Despite repeated campaign pledges to lower the cost of living, Trump-era inflation remains sticky, with basic expenses still outpacing wages in many parts of the country. But for his supporters, the culture war victory more than makes up for it.
“Did he bring down rent? No.”
“Did groceries get cheaper? Hell no.”
“But did he stop Lia Thomas from swimming again? Damn right he did.”
That’s the math many voters are doing.
“I used to get mad when my rent went up,” said retired mechanic Billy Harris of rural Georgia. “Now I just picture a teenage boy not being able to play volleyball, and I calm right down.”
Economists continue to point out that banning a demographic from sports has no measurable effect on the Consumer Price Index. “We’ve run the models 30 different ways,” said Dr. Lila Yang from the Brookings Institution. “There’s no link. Not even a symbolic one.”
But try telling that to Kyle Denton, a warehouse supervisor in Kentucky. “I live in a trailer, my car got repo’d, and I have to choose between dinner or insulin—but we’re winning the culture war. That’s what matters.”

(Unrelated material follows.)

{"contact_thickness": "2 layers", "contact_strains": [-0.0142, -0.0142], "area_A2": 113.09, "weight": 0.648, "values": {"electron_barrier_eV": 1.121, "hole_barrier_eV": 0.628, "work_function_of_slab_underside_eV": 4.531, "vacuum_level_change_on_adding_sheet_eV": 0.079, "rigid_work_of_separation_J_per_m2": 0.275, "spacing_between_outer_planes_A": 3.44}, "largest_force_eV_per_A": 0.011, "structure_from_learned_potential": {"cell_A": [[0.0, 11.427, 0.0], [-9.896, -5.714, 0.0], [0.0, 0.0, 35.242]], "symbols": ["W", "Se", "Se", "W", "Se", "Se", "W", "Se", "Se", "W", "Se", "Se", "W", "Se", "Se", "W", "Se", "Se", "W", "Se", "Se", "W", "Se", "Se", "W", "Se", "Se", "W", "Se", "Se", "W", "Se", "Se", "W", "Se", "Se", "Cl", "Cl", "Cl", "Cl", "Cl", "Cl", "Cl", "Cl", "Cl", "Cl", "Cl", "Cl", "Cl", "Ti", "Ti", "Ti", "Ti", "Ti", "Ti", "Ti", "Ti", "Ti", "Ti", "Ti", "Ti", "Ti", "C", "C", "C", "C", "C", "C", "C", "C", "C", "C", "C", "C", "C", "Ti", "Ti", "Ti", "Ti", "Ti", "Ti", "Ti", "Ti", "Ti", "Ti", "Ti", "Ti", "Ti", "Cl", "Cl", "Cl", "Cl", "Cl", "Cl", "Cl", "Cl", "Cl", "Cl", "Cl", "Cl", "Cl", "Cl", "Cl", "Cl", "Cl", "Cl", "Cl", "Cl", "Cl", "Cl", "Cl", "Cl", "Cl", "Cl", "Ti", "Ti", "Ti", "Ti", "Ti", "Ti", "Ti", "Ti", "Ti", "Ti", "Ti", "Ti", "Ti", "C", "C", "C", "C", "C", "C", "C", "C", "C", "C", "C", "C", "C", "Ti", "Ti", "Ti", "Ti", "Ti", "Ti", "Ti", "Ti", "Ti", "Ti", "Ti", "Ti", "Ti", "Cl", "Cl", "Cl", "Cl", "Cl", "Cl", "Cl", "Cl", "Cl", "Cl", "Cl", "Cl", "Cl"], "positions_A": [[-15.512, -0.118, 26.577], [-15.51, 1.786, 28.24], [-15.513, 1.785, 24.909], [-12.211, -0.119, 26.573], [-12.212, 1.785, 28.238], [-12.211, 1.783, 24.906], [-13.861, 2.737, 26.571], [-13.858, 4.64, 28.238], [-13.856, 4.643, 24.907], [-15.508, 5.592, 26.575], [-15.507, 7.496, 28.241], [-15.503, 7.499, 24.915], [-10.562, 2.734, 26.572], [-10.564, 4.638, 28.239], [-10.559, 4.637, 24.908], [-12.21, 5.594, 26.572], [-12.21, 7.497, 28.24], [-12.207, 7.502, 24.91], [-13.858, 8.453, 26.577], [-13.86, 10.357, 28.241], [-13.862, 10.359, 24.913], [-7.263, 2.734, 26.578], [-7.265, 4.64, 28.242], [-7.265, 4.637, 24.917], [-8.916, 5.593, 26.577], [-8.914, 7.497, 28.241], [-8.914, 7.496, 24.91], [-10.562, 8.451, 26.575], [-10.562, 10.355, 28.24], [-10.559, 10.355, 24.908], [-7.265, 8.45, 26.575], [-7.261, 10.353, 28.24], [-7.258, 10.352, 24.909], [-8.911, 11.304, 26.575], [-8.914, 13.209, 28.24], [-8.907, 13.205, 24.911], [0.002, 0.003, 21.419], [-0.764, 3.073, 21.423], [-3.053, 0.874, 21.418], [-5.335, -1.32, 21.421], [-7.61, -3.515, 21.421], [-1.524, 6.152, 21.422], [-3.808, 3.946, 21.411], [-6.099, 1.758, 21.407], [-8.381, -0.436, 21.422], [-2.286, 9.231, 21.421], [-4.563, 7.026, 21.418], [-6.847, 4.836, 21.406], [-9.138, 2.646, 21.414], [-8.12, 6.156, 19.736], [-8.883, -2.196, 19.74], [-1.271, 1.32, 19.739], [-3.556, -0.879, 19.738], [-5.836, -3.077, 19.738], [-9.644, 0.881, 19.738], [-2.03,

At press time, a Fox News segment described the economic downturn as “the price of moral clarity,” while a guest on Newsmax suggested inflation “might be a deep state revenge plot for banning the pronoun people.”
Disclaimer
This article is a work of satire. All quotes, characters, and events are entirely fictional and are intended for humorous purposes only. Any resemblance to real persons, living or formerly on reality TV, is purely coincidental and probably says more about them than us. No trans athletes, eggs, or economists were harmed in the making of this content.